*Work instruction*: After finding the line with "tension) 18.00 GPa" in the entries below, retype exactly each line from there through the line with "Q: What does optB88-vdW", including that final line.

··· Given records

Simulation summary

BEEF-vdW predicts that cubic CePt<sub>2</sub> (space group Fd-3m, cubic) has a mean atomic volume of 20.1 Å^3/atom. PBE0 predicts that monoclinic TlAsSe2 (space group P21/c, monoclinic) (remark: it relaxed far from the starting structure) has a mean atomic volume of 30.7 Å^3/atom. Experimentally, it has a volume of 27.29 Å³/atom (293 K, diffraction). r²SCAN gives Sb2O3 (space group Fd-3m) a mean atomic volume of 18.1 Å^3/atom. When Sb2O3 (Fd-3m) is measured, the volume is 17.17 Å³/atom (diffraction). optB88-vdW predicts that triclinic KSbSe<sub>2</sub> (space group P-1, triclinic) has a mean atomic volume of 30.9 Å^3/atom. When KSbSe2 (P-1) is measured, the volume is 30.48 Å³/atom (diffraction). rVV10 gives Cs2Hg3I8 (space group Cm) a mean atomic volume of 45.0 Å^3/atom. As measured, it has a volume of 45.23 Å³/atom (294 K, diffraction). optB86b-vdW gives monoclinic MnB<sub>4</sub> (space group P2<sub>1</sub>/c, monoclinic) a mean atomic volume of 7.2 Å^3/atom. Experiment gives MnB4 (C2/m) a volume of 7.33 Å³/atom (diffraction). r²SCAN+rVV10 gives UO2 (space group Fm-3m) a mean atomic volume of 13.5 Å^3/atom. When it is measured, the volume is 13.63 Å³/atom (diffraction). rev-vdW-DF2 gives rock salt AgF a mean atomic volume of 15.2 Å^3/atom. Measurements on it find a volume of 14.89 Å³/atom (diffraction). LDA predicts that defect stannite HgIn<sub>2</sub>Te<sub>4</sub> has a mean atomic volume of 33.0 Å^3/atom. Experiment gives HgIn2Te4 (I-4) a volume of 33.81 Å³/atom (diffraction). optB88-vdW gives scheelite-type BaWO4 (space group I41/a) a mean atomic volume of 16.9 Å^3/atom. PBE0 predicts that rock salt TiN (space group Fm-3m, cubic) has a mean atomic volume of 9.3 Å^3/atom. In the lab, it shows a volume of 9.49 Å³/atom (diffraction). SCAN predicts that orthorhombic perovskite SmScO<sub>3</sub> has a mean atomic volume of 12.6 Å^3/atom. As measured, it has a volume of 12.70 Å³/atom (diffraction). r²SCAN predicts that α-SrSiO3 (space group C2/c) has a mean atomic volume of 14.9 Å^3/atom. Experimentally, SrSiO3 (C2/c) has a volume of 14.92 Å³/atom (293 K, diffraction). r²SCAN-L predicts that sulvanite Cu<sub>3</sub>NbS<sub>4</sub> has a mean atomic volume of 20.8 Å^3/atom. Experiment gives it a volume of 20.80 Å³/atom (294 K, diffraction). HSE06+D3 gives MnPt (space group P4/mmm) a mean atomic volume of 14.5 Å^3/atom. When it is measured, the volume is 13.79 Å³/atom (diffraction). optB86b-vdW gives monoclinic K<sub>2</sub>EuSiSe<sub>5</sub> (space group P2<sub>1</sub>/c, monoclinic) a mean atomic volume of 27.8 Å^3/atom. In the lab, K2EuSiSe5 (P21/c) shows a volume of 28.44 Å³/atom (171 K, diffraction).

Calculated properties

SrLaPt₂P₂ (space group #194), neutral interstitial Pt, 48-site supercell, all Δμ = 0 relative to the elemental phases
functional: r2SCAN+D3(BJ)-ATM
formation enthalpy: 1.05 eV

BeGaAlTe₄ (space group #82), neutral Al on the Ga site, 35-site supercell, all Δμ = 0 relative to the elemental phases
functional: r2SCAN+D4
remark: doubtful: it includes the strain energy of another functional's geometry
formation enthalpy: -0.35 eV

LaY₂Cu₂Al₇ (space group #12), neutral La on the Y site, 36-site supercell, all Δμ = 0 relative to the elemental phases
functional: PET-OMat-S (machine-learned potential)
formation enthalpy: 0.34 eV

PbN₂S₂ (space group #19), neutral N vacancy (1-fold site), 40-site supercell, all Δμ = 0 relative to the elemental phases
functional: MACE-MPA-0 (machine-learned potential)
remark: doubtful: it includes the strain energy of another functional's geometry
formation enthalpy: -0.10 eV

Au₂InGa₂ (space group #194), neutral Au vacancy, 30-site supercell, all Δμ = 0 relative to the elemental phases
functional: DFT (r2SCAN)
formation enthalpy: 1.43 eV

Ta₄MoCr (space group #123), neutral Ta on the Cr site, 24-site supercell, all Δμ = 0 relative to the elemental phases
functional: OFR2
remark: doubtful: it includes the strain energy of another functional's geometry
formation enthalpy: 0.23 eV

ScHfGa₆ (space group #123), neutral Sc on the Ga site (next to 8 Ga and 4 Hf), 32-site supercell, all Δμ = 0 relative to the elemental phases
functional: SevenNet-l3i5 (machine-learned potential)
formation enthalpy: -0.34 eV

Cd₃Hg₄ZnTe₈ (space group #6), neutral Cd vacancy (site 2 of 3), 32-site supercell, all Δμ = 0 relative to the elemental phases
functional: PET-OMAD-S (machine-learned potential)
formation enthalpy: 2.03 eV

······
··· Given records

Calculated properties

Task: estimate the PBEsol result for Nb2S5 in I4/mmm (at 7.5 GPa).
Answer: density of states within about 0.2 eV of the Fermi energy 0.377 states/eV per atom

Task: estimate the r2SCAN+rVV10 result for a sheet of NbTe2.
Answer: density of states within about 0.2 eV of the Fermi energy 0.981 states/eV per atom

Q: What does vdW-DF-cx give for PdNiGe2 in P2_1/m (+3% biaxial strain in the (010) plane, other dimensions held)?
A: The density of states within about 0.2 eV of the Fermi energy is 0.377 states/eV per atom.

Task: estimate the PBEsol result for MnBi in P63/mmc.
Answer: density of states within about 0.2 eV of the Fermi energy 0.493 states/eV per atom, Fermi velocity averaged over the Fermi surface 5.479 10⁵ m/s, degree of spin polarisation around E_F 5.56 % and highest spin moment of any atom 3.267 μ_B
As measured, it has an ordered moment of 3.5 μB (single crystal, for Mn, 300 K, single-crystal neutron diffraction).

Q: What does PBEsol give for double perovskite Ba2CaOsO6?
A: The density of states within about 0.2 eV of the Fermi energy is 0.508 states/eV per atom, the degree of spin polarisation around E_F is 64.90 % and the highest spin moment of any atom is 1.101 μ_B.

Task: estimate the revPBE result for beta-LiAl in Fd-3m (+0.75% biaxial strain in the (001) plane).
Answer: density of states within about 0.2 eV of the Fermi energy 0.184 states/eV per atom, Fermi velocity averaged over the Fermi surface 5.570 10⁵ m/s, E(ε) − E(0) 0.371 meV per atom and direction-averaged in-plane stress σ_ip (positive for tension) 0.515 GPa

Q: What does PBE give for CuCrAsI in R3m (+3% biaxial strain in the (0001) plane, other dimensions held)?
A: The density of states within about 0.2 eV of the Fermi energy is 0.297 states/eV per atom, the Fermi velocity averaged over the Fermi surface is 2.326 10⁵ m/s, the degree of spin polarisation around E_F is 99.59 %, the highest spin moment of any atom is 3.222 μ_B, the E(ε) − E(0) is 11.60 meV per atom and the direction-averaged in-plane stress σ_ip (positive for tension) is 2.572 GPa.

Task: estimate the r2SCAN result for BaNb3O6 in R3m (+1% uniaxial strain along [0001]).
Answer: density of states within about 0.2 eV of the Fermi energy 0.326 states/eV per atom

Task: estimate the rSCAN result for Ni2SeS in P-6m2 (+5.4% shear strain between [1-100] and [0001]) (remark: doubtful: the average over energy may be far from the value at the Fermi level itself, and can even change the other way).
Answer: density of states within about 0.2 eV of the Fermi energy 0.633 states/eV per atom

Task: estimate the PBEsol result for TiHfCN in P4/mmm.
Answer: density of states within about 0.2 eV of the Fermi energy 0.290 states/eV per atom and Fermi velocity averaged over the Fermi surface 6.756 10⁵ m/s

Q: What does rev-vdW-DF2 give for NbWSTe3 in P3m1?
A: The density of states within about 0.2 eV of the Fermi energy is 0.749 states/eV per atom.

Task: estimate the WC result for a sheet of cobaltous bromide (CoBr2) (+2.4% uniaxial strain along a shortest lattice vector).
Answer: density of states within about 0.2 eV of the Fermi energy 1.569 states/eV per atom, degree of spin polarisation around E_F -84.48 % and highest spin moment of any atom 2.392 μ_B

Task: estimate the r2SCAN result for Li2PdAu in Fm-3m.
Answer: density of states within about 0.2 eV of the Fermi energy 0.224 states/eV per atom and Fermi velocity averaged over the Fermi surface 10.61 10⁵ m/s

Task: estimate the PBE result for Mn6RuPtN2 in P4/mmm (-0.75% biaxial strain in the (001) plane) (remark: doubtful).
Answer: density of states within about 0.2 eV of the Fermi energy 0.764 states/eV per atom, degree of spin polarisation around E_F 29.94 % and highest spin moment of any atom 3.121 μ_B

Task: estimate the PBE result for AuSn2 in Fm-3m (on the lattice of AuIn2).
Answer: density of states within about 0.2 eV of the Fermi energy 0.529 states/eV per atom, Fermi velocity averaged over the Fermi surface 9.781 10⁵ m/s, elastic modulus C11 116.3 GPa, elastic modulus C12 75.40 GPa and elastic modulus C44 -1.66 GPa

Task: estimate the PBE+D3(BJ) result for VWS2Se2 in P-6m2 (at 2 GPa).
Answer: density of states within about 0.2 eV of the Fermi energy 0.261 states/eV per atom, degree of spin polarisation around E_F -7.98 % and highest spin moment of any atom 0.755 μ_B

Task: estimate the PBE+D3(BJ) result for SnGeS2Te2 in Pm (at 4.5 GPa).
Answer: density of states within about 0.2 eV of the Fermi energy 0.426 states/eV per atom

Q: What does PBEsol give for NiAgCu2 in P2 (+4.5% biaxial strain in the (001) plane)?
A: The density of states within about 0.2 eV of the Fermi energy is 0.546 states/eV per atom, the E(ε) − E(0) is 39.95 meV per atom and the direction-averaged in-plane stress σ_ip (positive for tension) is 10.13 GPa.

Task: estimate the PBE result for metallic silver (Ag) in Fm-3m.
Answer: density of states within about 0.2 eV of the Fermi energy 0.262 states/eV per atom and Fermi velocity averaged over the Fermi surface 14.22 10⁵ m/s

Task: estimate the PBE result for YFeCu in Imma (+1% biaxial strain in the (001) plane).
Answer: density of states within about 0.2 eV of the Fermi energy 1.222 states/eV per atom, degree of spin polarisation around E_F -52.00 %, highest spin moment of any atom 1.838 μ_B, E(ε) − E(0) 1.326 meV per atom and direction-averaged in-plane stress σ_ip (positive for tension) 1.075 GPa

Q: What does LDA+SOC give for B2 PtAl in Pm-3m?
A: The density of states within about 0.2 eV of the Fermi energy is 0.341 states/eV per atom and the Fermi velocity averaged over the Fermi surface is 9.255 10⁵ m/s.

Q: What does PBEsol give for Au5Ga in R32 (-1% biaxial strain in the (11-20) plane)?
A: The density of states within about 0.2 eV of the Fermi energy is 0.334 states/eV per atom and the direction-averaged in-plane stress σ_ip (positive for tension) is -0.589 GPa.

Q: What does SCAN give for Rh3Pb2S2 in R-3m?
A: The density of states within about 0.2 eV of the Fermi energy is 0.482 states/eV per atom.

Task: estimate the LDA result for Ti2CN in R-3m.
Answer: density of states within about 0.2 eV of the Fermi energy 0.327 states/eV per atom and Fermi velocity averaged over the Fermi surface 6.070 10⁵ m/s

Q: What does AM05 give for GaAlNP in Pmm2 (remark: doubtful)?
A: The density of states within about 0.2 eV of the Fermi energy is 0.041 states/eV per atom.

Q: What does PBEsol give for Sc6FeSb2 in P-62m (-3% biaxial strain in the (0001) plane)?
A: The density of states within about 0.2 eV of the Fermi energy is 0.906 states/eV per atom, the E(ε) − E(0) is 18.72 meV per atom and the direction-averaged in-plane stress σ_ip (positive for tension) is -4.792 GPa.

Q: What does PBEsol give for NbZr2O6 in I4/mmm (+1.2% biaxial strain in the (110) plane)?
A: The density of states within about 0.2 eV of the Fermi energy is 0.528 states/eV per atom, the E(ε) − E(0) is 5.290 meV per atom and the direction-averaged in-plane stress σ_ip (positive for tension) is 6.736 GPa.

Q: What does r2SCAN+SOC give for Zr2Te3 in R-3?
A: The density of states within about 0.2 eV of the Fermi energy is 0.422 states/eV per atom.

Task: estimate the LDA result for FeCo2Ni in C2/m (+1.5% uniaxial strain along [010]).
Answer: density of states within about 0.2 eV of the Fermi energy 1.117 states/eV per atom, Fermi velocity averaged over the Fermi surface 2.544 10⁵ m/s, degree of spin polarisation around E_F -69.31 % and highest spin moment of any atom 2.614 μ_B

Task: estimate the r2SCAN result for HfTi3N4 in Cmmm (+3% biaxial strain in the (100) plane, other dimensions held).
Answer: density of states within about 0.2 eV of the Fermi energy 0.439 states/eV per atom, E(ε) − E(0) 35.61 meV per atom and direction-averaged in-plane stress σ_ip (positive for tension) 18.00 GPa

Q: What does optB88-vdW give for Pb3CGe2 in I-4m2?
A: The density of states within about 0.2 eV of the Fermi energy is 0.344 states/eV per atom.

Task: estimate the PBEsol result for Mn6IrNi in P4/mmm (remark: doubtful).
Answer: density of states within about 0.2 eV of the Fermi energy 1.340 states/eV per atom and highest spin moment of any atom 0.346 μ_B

······
··· Given records

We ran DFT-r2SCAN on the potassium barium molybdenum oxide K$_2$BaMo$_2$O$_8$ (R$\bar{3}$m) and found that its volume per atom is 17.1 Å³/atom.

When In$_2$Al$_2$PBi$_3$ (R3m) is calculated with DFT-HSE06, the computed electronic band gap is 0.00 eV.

······

*Exercise output*:
Answer: density of states within about 0.2 eV of the Fermi energy 0.439 states/eV per atom, E(ε) − E(0) 35.61 meV per atom and direction-averaged in-plane stress σ_ip (positive for tension) 18.00 GPa

Q: What does optB88-vdW give for Pb3CGe2 in I-4m2?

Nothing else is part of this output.